According to the post about the Nazi-Soviet Pact, on what date was the pact signed?

» **Extract to read**:
++++++++

The 80th Anniversary of the Nazi-Soviet Pact

Soviet Foreign Minister Vyacheslav Molotov and German Foreign Minister Joachim Ribbentrop sign the Nazi-Soviet Pact, as Joseph Stalin looks on. August 23, 1939.

Today is the 80th anniversary of the Nazi-Soviet Pact, signed on August 23, 1939. What I wrote on the 75 anniversary five years ago, remains true today. In this post, I reprint it with minor changes and additions:

History is full of cynical international agreements, many of which led to terrible results. But it is likely impossible to find any worse than this one.

The Nazi-Soviet Pact set the stage for history’s bloodiest war, which killed some 50 million people. Without assurance of Soviet noninterference, the Germans could not have gone to war against Britain and France (they realized that, in 1939, they lacked the military power to fight a two-front war). The agreement also enabled both powers to inflict horrible atrocities against the people of the Eastern Europe states they occupied as a result.

Everyone knows about the Nazi part of these crimes. The Soviet part is less well-known, but almost equally heinous. For example, the treaty gave the Soviets the “right” to occupy the Baltic States, and Eastern Poland. This led to the extermination of some 3% of Estonia’s population, and the deportation to Gulags of many more in all three Baltic states. The other areas occupied by the USSR (including a large part of eastern Poland) suffered comparable atrocities. It is difficult  to precisely calculate the overall harm caused by the Nazi-Soviet Pact. But the death toll surely runs into the many millions. Historian Timothy Snyder’s book Bloodlands: Europe Between Hitler and Stalin includes a far more extensive account of the many atrocities perpetrated by both regimes as a result of their agreement.

++++++++

» **Collected material**:
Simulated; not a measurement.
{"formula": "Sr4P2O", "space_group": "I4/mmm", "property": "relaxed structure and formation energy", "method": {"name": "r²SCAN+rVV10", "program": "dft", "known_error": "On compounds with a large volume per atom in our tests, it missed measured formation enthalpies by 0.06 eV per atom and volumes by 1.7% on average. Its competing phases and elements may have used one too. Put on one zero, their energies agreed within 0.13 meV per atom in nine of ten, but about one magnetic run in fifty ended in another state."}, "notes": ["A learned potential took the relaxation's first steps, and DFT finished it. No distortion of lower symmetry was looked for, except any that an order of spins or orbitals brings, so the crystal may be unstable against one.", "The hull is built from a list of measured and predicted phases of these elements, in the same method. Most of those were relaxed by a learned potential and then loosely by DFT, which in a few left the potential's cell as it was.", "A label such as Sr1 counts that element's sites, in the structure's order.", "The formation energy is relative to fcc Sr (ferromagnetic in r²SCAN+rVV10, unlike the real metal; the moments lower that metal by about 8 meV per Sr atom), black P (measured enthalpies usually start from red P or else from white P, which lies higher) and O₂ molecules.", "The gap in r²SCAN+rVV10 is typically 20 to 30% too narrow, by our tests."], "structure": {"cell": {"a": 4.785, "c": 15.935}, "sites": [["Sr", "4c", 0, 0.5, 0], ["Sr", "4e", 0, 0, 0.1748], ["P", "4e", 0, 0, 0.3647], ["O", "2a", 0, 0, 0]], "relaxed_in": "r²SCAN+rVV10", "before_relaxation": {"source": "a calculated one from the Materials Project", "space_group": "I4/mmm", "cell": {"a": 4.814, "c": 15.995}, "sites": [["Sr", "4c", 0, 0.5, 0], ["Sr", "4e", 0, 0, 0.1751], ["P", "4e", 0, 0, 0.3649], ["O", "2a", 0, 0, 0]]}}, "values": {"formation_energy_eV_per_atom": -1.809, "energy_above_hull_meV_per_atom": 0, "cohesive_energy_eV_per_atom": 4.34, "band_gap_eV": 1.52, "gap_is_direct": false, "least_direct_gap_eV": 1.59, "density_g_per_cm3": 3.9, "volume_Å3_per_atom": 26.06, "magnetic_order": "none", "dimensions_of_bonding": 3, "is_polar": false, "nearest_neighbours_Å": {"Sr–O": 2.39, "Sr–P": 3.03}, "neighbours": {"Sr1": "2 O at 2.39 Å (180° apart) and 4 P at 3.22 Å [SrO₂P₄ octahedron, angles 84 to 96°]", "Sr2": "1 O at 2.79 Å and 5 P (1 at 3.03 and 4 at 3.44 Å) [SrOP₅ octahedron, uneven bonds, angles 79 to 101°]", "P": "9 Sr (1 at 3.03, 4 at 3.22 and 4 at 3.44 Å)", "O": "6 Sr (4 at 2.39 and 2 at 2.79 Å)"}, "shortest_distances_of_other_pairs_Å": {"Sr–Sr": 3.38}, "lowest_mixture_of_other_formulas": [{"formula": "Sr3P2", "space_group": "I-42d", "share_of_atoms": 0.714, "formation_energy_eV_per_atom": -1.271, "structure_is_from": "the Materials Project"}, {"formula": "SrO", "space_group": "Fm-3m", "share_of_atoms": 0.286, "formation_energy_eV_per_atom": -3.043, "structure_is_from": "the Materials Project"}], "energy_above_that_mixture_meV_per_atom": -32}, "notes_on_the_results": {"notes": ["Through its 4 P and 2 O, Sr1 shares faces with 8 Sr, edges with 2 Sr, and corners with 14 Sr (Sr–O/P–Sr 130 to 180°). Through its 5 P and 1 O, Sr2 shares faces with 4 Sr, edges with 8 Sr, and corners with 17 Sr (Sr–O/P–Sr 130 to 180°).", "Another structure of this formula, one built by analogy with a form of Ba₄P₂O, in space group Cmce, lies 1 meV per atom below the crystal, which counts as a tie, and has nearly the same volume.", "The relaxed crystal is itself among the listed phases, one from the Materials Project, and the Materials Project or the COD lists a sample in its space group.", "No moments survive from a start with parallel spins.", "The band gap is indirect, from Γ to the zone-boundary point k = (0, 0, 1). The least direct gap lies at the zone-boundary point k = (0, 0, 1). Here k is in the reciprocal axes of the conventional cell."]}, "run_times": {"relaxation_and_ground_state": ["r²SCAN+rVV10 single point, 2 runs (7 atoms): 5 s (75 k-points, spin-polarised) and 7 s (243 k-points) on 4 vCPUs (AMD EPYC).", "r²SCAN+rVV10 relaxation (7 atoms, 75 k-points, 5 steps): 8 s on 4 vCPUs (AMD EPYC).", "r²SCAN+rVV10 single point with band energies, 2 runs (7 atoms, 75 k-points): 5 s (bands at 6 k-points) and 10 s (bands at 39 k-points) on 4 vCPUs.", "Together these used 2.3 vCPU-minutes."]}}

++++++++

» **Task response**:
August 23, 1939